**What needs to be done:**
Look through the listing for the string "Quantum" and copy out every line that holds it.

**Records for processing:**

Relaxed structures: BaCd11

In BaCd11, one Cd atom in 22 (site 2 of 3) was replaced by Ag, In or Hg. All runs used one cell of 24 atoms, in which the atoms and the lattice relaxed.

BaCd11 (I41/amd), relaxed in PBEsol (Quantum ESPRESSO):
{"group": "I4_1/amd", "origin": 2, "cell": {"a": 11.86, "c": 7.667}, "sites": [["Ba", "4b", 0, 0.25, 0.375], ["Cd", "4a", 0, 0.25, 0.875], ["Cd", "8c", 0, 0, 0], ["Cd", "32i", 0.1211, 0.0454, 0.6759]]}

Ag substituting for Cd (site 2 of 3) in BaCd11 (I41/amd), 1 in 22, relaxed in r2SCAN (VASP):
{"group": "I-4m2", "cell": {"a": 12.055, "c": 7.736}, "sites": [["Ag", "2d", 0, 0.5, 0.75], ["Ba", "2a", 0, 0, 0], ["Ba", "2c", 0, 0.5, 0.25], ["Cd", "2b", 0, 0, 0.5], ["Cd", "8i", 0, 0.256, 0.6249], ["Cd", "16j", 0.1205, 0.2955, 0.9481], ["Cd", "16j", 0.1215, 0.2036, 0.3032]]}

Ag substituting for Cd (site 2 of 3) in BaCd11 (I41/amd), 1 in 22, relaxed in PBEsol (Quantum ESPRESSO):
{"group": "I-4m2", "cell": {"a": 11.846, "c": 7.612}, "sites": [["Ag", "2d", 0, 0.5, 0.75], ["Ba", "2a", 0, 0, 0], ["Ba", "2c", 0, 0.5, 0.25], ["Cd", "2b", 0, 0, 0.5], ["Cd", "8i", 0, 0.2559, 0.625], ["Cd", "16j", 0.1204, 0.2957, 0.9487], ["Cd", "16j", 0.1214, 0.2033, 0.3028]]}

In substituting for Cd (site 2 of 3) in BaCd11 (I41/amd), 1 in 22, relaxed in r2SCAN (VASP):
{"group": "I-4m2", "cell": {"a": 12.072, "c": 7.843}, "sites": [["Ba", "2a", 0, 0, 0], ["Ba", "2c", 0, 0.5, 0.25], ["Cd", "2b", 0, 0, 0.5], ["Cd", "8i", 0, 0.2461, 0.6254], ["Cd", "16j", 0.121, 0.2058, 0.3013], ["Cd", "16j", 0.122, 0.2946, 0.948], ["In", "2d", 0, 0.5, 0.75]]}

In substituting for Cd (site 2 of 3) in BaCd11 (I41/amd), 1 in 22, relaxed in PBEsol (Quantum ESPRESSO):
{"group": "I-4m2", "cell": {"a": 11.876, "c": 7.705}, "sites": [["Ba", "2a", 0, 0, 0], ["Ba", "2c", 0, 0.5, 0.25], ["Cd", "2b", 0, 0, 0.5], ["Cd", "8i", 0, 0.2466, 0.625], ["Cd", "16j", 0.1209, 0.2053, 0.3009], ["Cd", "16j", 0.1217, 0.2947, 0.9488], ["In", "2d", 0, 0.5, 0.75]]}

Hg substituting for Cd (site 2 of 3) in BaCd11 (I41/amd), 1 in 22, relaxed in r2SCAN (VASP):
{"group": "I-4m2", "cell": {"a": 12.085, "c": 7.782}, "sites": [["Ba", "2a", 0, 0, 0], ["Ba", "2c", 0, 0.5, 0.25], ["Cd", "2b", 0, 0, 0.5], ["Cd", "8i", 0, 0.2489, 0.6259], ["Cd", "16j", 0.1211, 0.2058, 0.3022], ["Cd", "16j", 0.1213, 0.2942, 0.9486], ["Hg", "2d", 0, 0.5, 0.75]]}

Hg substituting for Cd (site 2 of 3) in BaCd11 (I41/amd), 1 in 22, relaxed in PBEsol (Quantum ESPRESSO):
{"group": "I-4m2", "cell": {"a": 11.875, "c": 7.656}, "sites": [["Ba", "2a", 0, 0, 0], ["Ba", "2c", 0, 0.5, 0.25], ["Cd", "2b", 0, 0, 0.5], ["Cd", "8i", 0, 0.2493, 0.6256], ["Cd", "16j", 0.121, 0.2052, 0.3015], ["Cd", "16j", 0.1212, 0.2948, 0.949], ["Hg", "2d", 0, 0.5, 0.75]]}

**Response area:**
BaCd11 (I41/amd), relaxed in PBEsol (Quantum ESPRESSO):
Ag substituting for Cd (site 2 of 3) in BaCd11 (I41/amd), 1 in 22, relaxed in PBEsol (Quantum ESPRESSO):
In substituting for Cd (site 2 of 3) in BaCd11 (I41/amd), 1 in 22, relaxed in PBEsol (Quantum ESPRESSO):
Hg substituting for Cd (site 2 of 3) in BaCd11 (I41/amd), 1 in 22, relaxed in PBEsol (Quantum ESPRESSO):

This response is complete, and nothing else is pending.